ABOUT THIS EXERCISE: Copy out each line of the listing below where the string "volume" appears.

══ RECORDS FOR PROCESSING ══

DFT results

According to rigid-ion Morse (force field), MgZnO2 (P3m1) has an atomic volume of 11.8 Å³ per atom. At the LDA level, In2SbBr (P-6m2) (on the lattice of In2AsBr) shows a calculated E_gap of 0.00 eV. At the SevenNet-0 (machine-learned potential) level, ScRb3I6 (Fm-3m, cubic) shows a formation enthalpy of -1.51 eV per atom. At the PBEsol level, Pb4HfZrSn2O12 (Amm2) (-1% biaxial strain in the (100) plane) shows a calculated E_gap of 2.36 eV.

{"formula": "monoclinic ZnAgGaTe3", "sg": "Cm", "xc": "GGA-PBEsol", "bulk modulus [GPa]": 49}
{"formula": "LiRh2NiC", "sg": "P4/mmm", "xc": "HSE", "bulk modulus [GPa]": 199}
{"formula": "tetragonal Cu4AgAl5", "sg": "P4/mmm", "xc": "PET-OMat-S (machine-learned potential)", "bulk modulus [GPa]": 106}
{"formula": "tetragonal In4NPAs2", "sg": "I-4", "xc": "PET-OMAD-S+D3(BJ) (machine-learned potential)", "bulk modulus [GPa]": 75}
{"formula": "orthorhombic La2SnSi3Sb2", "sg": "Fmmm", "xc": "PET-OMat-S (machine-learned potential)", "bulk modulus [GPa]": 62}
{"formula": "cubic NiGaP", "sg": "F-43m", "xc": "DFT-LDA", "bulk modulus [GPa]": 153}
{"formula": "tetragonal Nb2NiRh3Al6", "sg": "I4mm", "xc": "GGA-PBEsol", "bulk modulus [GPa]": 181}
{"formula": "Au2HgSnS3Te", "sg": "Cm", "xc": "PET-MAD-S 1.6 (machine-learned potential)", "bulk modulus [GPa]": 25}
{"formula": "tetragonal Mo3In", "sg": "P4/mmm", "xc": "HSE", "bulk modulus [GPa]": 176}
{"formula": "Zn6SnO8", "sg": "Fm-3m", "xc": "GGA-PBEsol", "bulk modulus [GPa]": 153}
{"formula": "orthorhombic In2GaAlSb4", "sg": "Pmm2", "xc": "GGA-PBEsol", "bulk modulus [GPa]": 46}
{"formula": "CaZr2Pt2", "sg": "I4/mmm", "xc": "HSE", "bulk modulus [GPa]": 115}
{"formula": "BaSrSe2O8", "sg": "R-3", "xc": "HSE", "bulk modulus [GPa]": 40}
{"formula": "Hf2Nb2CN3", "sg": "P4mm", "xc": "PET-OMAD-S (machine-learned potential)", "bulk modulus [GPa]": 256}
{"formula": "monoclinic InSeO3F", "sg": "P2_1/m", "xc": "SevenNet-l3i5 (machine-learned potential)", "remark": "doubtful: the cell is unstable against strain in DFT", "bulk modulus [GPa]": 70}
{"formula": "orthorhombic Ir5Pt", "sg": "Cmmm", "xc": "GGA-PBEsol", "bulk modulus [GPa]": 368}
{"formula": "tetragonal lanthanum orthoantimonate (LaSbO4)", "sg": "I4_1/a", "xc": "HSE", "bulk modulus [GPa]": 121}
{"formula": "trigonal HfNb2C3", "sg": "P-3m1", "xc": "GGA-PBEsol", "bulk modulus [GPa]": 296}
{"formula": "tetragonal ordered FeSn0.5Ge0.5", "sg": "P4/mmm", "xc": "PET-OMat-S (machine-learned potential)", "bulk modulus [GPa]": 142}
{"formula": "rhombohedral PtAl4", "sg": "R-3m", "xc": "EAM (force field)", "remark": "doubtful: it relaxed to a cell whose proportions differ from the given one's by over 8%", "bulk modulus [GPa]": 101}
{"formula": "PdO2", "sg": "P-3m1", "xc": "rVV10", "remark": "doubtful: it relaxed to a cell whose proportions differ from the given one's by over 8%", "bulk modulus [GPa]": 79}
{"formula": "La4Zn4AsP3", "sg": "Imm2", "xc": "GGA-PBEsol", "bulk modulus [GPa]": 88}
{"formula": "NiGe2", "sg": "Fm-3m", "xc": "DFT-LDA", "bulk modulus [GPa]": 127}
{"formula": "tetragonal ordered Ba0.5Sr0.5Mg", "sg": "P4/mmm", "xc": "GGA-PBEsol", "bulk modulus [GPa]": 19}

1. tetragonal BaRu2GeAs (I4mm): r2SCAN meta-GGA volume 21.2 Å³ per atom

Computed values

formula & symmetry & case & theory & remark & result & experiment \\
\hline
CuPt-ordered InAs0.5Sb0.5 & - & pressure: 4 GPa & DFT (r2SCAN) & - & volume per atom 29.7 Å3/atom & - \\
rhombohedral Ca6W2N6O & R-3, rhombohedral & pressure: 6 GPa & DFT (r2SCAN) & - & strong-absorption edge at α = 10 × 10⁴ cm⁻¹ 1.956 eV; reflectance R at λ = 589 nm 26.77 %; real part of the complex refractive index at 589 nm 2.977; extinction coefficient at 589 nm 0.667; real part of the complex refractive index at 193 nm 1.923; extinction coefficient at 193 nm 1.449 & - \\
trigonal Na2TeF6 & P-31m, trigonal & ordered, space group P-31m, 33% unlike pairs & PET-MAD-S 1.6+D3(BJ) (machine-learned potential) & - & enthalpy of formation -2.20 eV per atom & - \\
tetragonal Fe-Ni-Cu compound FeNiCu2 & P4mm, tetragonal & - & EAM (force field) & - & GH 51.67 GPa; Hill-averaged Young's modulus 137.8 GPa; elastic constant C11 239.8 GPa; elastic constant C12 55.96 GPa; elastic constant C13 121.2 GPa; elastic constant C33 164.4 GPa & - \\
tetragonal Ca2ZnGe2O7 & P-421m, tetragonal & - & DFT-PBEsol & - & volume per atom 13.6 Å3/atom & volume 13.66 Å³/atom (diffraction) \\
orthorhombic Mn-Fe-Pd-Ni compound MnFe3Pd3Ni & Pmm2, orthorhombic & pressure: 8 GPa & DFT-PBEsol & - & D(E) averaged from about 0.2 eV below to about 0.2 eV above EF 0.727 states/eV per atom; electron spin polarization in an energy window around EF -44.37 %; largest atomic spin magnetic moment 3.300 μ_B & - \\
rhombohedral Y2CoWO6 (yttrium cobalt tungsten oxide) & R-3, rhombohedral & spin-restricted & r²SCAN+rVV10 & - & D(E) averaged from about 0.2 eV below to about 0.2 eV above EF 0.505 states/eV per atom; energy difference ΔE relative to the calculation started from ferromagnetic (FM) order 1284 meV per Co atom & - \\
tetragonal Fe-Co-Sn compound FeCo2Sn & P4/mmm, tetragonal & (001)-plane biaxial strain: +1.6% & PBEsol+DMFT & - & largest long-lived d-shell local moment in the paramagnetic state 2.574 μ_B; maximum instantaneous local moment of a d shell 2.759 μ_B & - \\
orthorhombic Cu-Mo compound Cu3Mo13 & Amm2, orthorhombic & applied [100]–[001] shear of +1.5% & PET-OMAD-S (machine-learned potential) & - & total energy per atom referenced to zero strain 0.889 meV per atom; shear stress 1.277 GPa & - \\
cubic Ti3SnO (titanium tin oxide) & Pm-3m, cubic & - & SevenNet-0 (machine-learned potential) & without LO-TO splitting & highest phonon wavenumber at q = 0 (without LO–TO splitting) 256 cm⁻¹ & - \\
tetragonal Ti2SiSbTe2 & P-4m2, tetragonal & fixed Ti2SiAsTe2 cell & r²SCAN+D3(BJ) & - & bulk modulus 76 GPa & - \\
cubic TiSe2 (titanium selenide) & Pa-3, cubic & - & r²SCAN+rVV10 & - & volume per atom 20.8 Å3/atom & TiSe2 (P-3m1): volume 21.80 Å³/atom (diffraction) \\
monoclinic BaTa2Se2S4 & Cm, monoclinic & pressure: 1 GPa & DFT (r2SCAN) & - & calculated band gap Eg 1.27 eV & - \\
NbFeIrNi & Pmmm & spins 120° spiral & DFT (LDA) & - & calculated band gap Eg 0.00 eV & - \\
Ta3Pb & I-42m & -4.5% biaxial strain in the (110) plane & DFT-PBEsol & - & D(E) averaged from about 0.4 eV below to about 0.4 eV above EF 0.700 states/eV per atom; total energy per atom referenced to zero strain 48.38 meV per atom; mean in-plane stress (negative in compression) -6.831 GPa & - \\
monoclinic Pt-Ni-Ag compound Pt2NiAg3 & C2/m, monoclinic & - & DFT (LDA) & - & D(E) averaged from about 0.2 eV below to about 0.2 eV above EF 0.643 states/eV per atom & - \\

═══

ANSWER SPACE:
According to rigid-ion Morse (force field), MgZnO2 (P3m1) has an atomic volume of 11.8 Å³ per atom. At the LDA level, In2SbBr (P-6m2) (on the lattice of In2AsBr) shows a calculated E_gap of 0.00 eV. At the SevenNet-0 (machine-learned potential) level, ScRb3I6 (Fm-3m, cubic) shows a formation enthalpy of -1.51 eV per atom. At the PBEsol level, Pb4HfZrSn2O12 (Amm2) (-1% biaxial strain in the (100) plane) shows a calculated E_gap of 2.36 eV.
1. tetragonal BaRu2GeAs (I4mm): r2SCAN meta-GGA volume 21.2 Å³ per atom
CuPt-ordered InAs0.5Sb0.5 & - & pressure: 4 GPa & DFT (r2SCAN) & - & volume per atom 29.7 Å3/atom & - \\
tetragonal Ca2ZnGe2O7 & P-421m, tetragonal & - & DFT-PBEsol & - & volume per atom 13.6 Å3/atom & volume 13.66 Å³/atom (diffraction) \\
cubic TiSe2 (titanium selenide) & Pa-3, cubic & - & r²SCAN+rVV10 & - & volume per atom 20.8 Å3/atom & TiSe2 (P-3m1): volume 21.80 Å³/atom (diffraction) \\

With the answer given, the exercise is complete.